Chancery judge to rule on possible new property tax assessments
A Chancery Court judge is expected to rule by the end of the year whether counties need to reassess property values.
Attorneys for the ACLU, the NAACP and Delawareans for Educational Opportunities faced lawyers representing Delaware’s three counties last week.
The civil rights groups are arguing the state is failing to give schools enough funding to ensure students have equal access to a quality education. They argue counties have a duty to do new assessments.
Richard Morse is among the attorneys representing the civil rights advocates. He said the lawsuit in part calls for counties to stop collecting taxes based on outdated property tax assessments.
“The counties have violated the state constitution and state law by not reassessing those properties for many years,” he said.

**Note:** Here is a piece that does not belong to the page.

0.748, 0.8249, 0.6003], ["O", 0.7978, 0.8548, 0.898], ["O", 0.7662, 0.6708, 0.7852], ["O", 0.4168, 0.2196, 0.815], ["O", 0.0628, 0.6005, 0.4373], ["O", 0.0222, 0.5521, 0.6832], ["O", 0.0491, 0.9002, 0.5436], ["Si", 0.9548, 0.0641, 0.7676], ["O", 0.9891, 0.0379, 0.8136], ["O", 0.4564, 0.1338, 0.8915], ["Si", 0.0831, 0.6738, 0.6659], ["O", 0.2234, 0.7359, 0.5727], ["O", 0.8519, 0.9243, 0.5886], ["Si", 0.7565, 0.1438, 0.5112], ["O", 0.269, 0.1726, 0.6072], ["O", 0.2162, 0.1367, 0.5334], ["Si", 0.4954, 0.4715, 0.5938], ["O", 0.4143, 0.3554, 0.6041], ["O", 0.3525, 0.0381, 0.9526], ["O", 0.9313, 0.6589, 0.8438], ["O", 0.1978, 0.8891, 0.7786], ["Si", 0.4107, 0.2125, 0.6124], ["O", 0.0164, 0.375, 0.7857], ["O", 0.8348, 0.2277, 0.9067], ["O", 0.715, 0.5667, 0.505], ["O", 0.4032, 0.5865, 0.6009], ["O", 0.179, 0.5087, 0.5895], ["Si", 0.3749, 0.2875, 0.7728], ["O", 0.0453, 0.0846, 0.5869]]}, "definitions": "The barrier for holes is the channel's valence edge less the insulator's, and that for electrons is the insulator's conduction edge less the channel's. By our own rule, the glass's valence edge passes over one filled level for every 20 anions, which in oxides usually puts it 0.2 to 0.7 eV under the highest, and with nitrogen can put it further. Its conduction edge passes over up to as many empty levels that are spread over fewer than ten atoms.", "run_times": ["r²SCAN and HSE06 on the channel's crystal in our DFT code (8 atoms): 40 s on 16 vCPUs (AMD EPYC).", "melt, quench and vibrations of the glass with PET-MAD, 6 runs (117 atoms): 2,438 to 2,602 s each on 4 vCPUs (AMD EPYC).", "r²SCAN relaxation of the glass in our DFT code, 6 runs (117 atoms): 114 to 294 s each on 16 vCPUs (AMD EPYC, Intel Xeon).", "levels of the glass in our DFT code, once with HSE06 and twice with dielectric-dependent PBE0, 6 runs (117 atoms): 205 to 374 s each on 16 vCPUs (AMD EPYC, Intel Xeon).", "melt and quench of the insulator on the channel with PET-MAD, 10 runs (239 atoms): 703 to 1,711 s each on 16 vCPUs (AMD EPYC, Intel Xeon).", "r²SCAN relaxation of the stack in our DFT code, 10 runs (239 atoms): 153 to 458 s each on 16 vCPUs (AMD EPYC, Intel Xeon)."]}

About 80 percent of property tax revenue goes to school districts. But property values in Delaware have not been reassessed for more than three decades.
Morse argues outdated assessments deprive disadvantaged students of needed funding.
“The number, you know, that the county has given each property as its assessment — each property as its assessment — is so far different from the true value, the fair market value of the properties,” he said. "And the values that counties have given are so non-uniform."
If the judge rules in favor of the education advocates, another trial will be held to determine remedies. A separate trial against state officials for what the groups claim is inequities in the state’s education funding formula is scheduled for November of next year.